(TEXT):
━━━━━━━━━━━━━━━━━━━━━━━━━━━━━━

TACO dataset: Exploratie - Machine Learning Cursussen

Probleemstelling¶

Humans have been trashing planet Earth from the bottom of Mariana trench to Mount Everest. Every minute, at least 15 tonnes of plastic waste leak into the ocean, that is equivalent to the capacity of one garbage truck. We have all seen the impact of this behaviour to wildlife on images of turtles choking on plastic bags and birds filled with bottle caps. Recent studies have also found microplastics in human stools. These should be kept in the recycling chain not in our food chain. It is time for a revolution.
We believe AI has an important role to play. Think of drones surveying trash, robots picking up litter, anti-littering video surveillance and AR to educate and help humans to separate trash. That is our vision. All of this is now possible with the recent advances of deep learning. ...

import glob
import os
import random
from pprint import pprint

import kagglehub
import matplotlib.pyplot as plt
import pandas as pd
import plotly.express as px
import yaml
from PIL import Image, ImageDraw

Dataset¶

# Download the dataset
path = kagglehub.dataset_download("vencerlanz09/taco-dataset-yolo-format")

print(path)

/home/user/.cache/kagglehub/datasets/vencerlanz09/taco-dataset-yolo-format/versions/1

Data exploratie¶

README’s¶

with open(path + "/README.dataset.txt") as f:
    print(f.read())

# TACO > YOLOv5
https://universe.roboflow.com/divya-lzcld/taco-mqclx

Provided by a Roboflow user
License: CC BY 4.0

with open(path + "/README.roboflow.txt") as f:
    print(f.read())

━━━━━━━━━━━━━━━━━━━━━━━━━━━━━━

(TASK PROMPT): According to the web page on the TACO dataset, at least how much plastic waste leaks into the ocean every minute? Please answer in a few words.

━━━━━━━━━━━━━━━━━━━━━━━━━━━━━━

Simulation summary

Task: estimate the r2SCAN meta-GGA result for tetragonal Th₂N₂Te in #139.
Answer: electric field gradient (EFG) Vzz at thorium nuclei 34.8 ×10²¹ V/m², ηQ(Th) 0.00, absolute value of eQV_zz/h at the thorium nucleus 2619 MHz, position of the highest-frequency peak in the thorium NQR spectrum 786 MHz, electric field gradient (EFG) Vzz at nitrogen nuclei 0.70 ×10²¹ V/m² and ηQ(N) 0.00

Task: estimate the r2SCAN meta-GGA result for RhZn3 in Pmmn.
Answer: electric field gradient (EFG) Vzz at rhodium nuclei -1.23 ×10²¹ V/m² and ηQ(Rh) 0.98

Q: What does r2SCAN meta-GGA give for La3RhGa3Sn2 in P-62m?
A: The electric field gradient (EFG) Vzz at gallium nuclei is -8.11 ×10²¹ V/m², the ηQ(Ga) is 0.17, the absolute value of eQV_zz/h at the gallium nucleus is 33.5 MHz, the position of the highest-frequency peak in the gallium NQR spectrum is 16.9 MHz, the electric field gradient (EFG) Vzz at tin nuclei is -21.7 ×10²¹ V/m² and the ηQ(Sn) is 0.00.

Task: estimate the r2SCAN+rVV10 result for hexagonal Ba₂RhCu in #194.
Answer: electric field gradient (EFG) Vzz at copper nuclei 5.48 ×10²¹ V/m², ηQ(Cu) 0.00, absolute value of eQV_zz/h at the copper nucleus 29.1 MHz and position of the highest-frequency peak in the copper NQR spectrum 14.6 MHz

Task: estimate the r2SCAN meta-GGA result for MgTi2Ni3 in P4/mmm.
Answer: electric field gradient (EFG) Vzz at magnesium nuclei -1.14 ×10²¹ V/m², ηQ(Mg) 0.00, absolute value of eQV_zz/h at the magnesium nucleus 5.50 MHz, position of the highest-frequency peak in the magnesium NQR spectrum 1.65 MHz, electric field gradient (EFG) Vzz at titanium nuclei 0.89 ×10²¹ V/m² and ηQ(Ti) 0.00

Task: estimate the r2SCAN meta-GGA result for orthorhombic La₂Al₃ in #43.
Answer: electric field gradient (EFG) Vzz at lanthanum nuclei 4.88 ×10²¹ V/m², ηQ(La) 0.65, absolute value of eQV_zz/h at the lanthanum nucleus 24.3 MHz and position of the highest-frequency peak in the lanthanum NQR spectrum 4.98 MHz

Task: estimate the r2SCAN meta-GGA result for orthorhombic BaCm₂O₄ in #62.
Answer: electric field gradient (EFG) Vzz at barium nuclei -6.55 ×10²¹ V/m², ηQ(Ba) 0.39, absolute value of eQV_zz/h at the barium nucleus 37.4 MHz and position of the highest-frequency peak in the barium NQR spectrum 19.2 MHz

Q: What does r2SCAN meta-GGA give for tetragonal La₉Ru₄In₅ in #139?
A: The electric field gradient (EFG) Vzz at ruthenium nuclei is 21.0 ×10²¹ V/m², the ηQ(Ru) is 0.09, the absolute value of eQV_zz/h at the ruthenium nucleus is 234 MHz and the position of the highest-frequency peak in the ruthenium NQR spectrum is 70.1 MHz.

━━━━━━━━━━━━━━━━━━━━━━━━━━━━━━

(EXERCISE ANSWER): 15 tonnes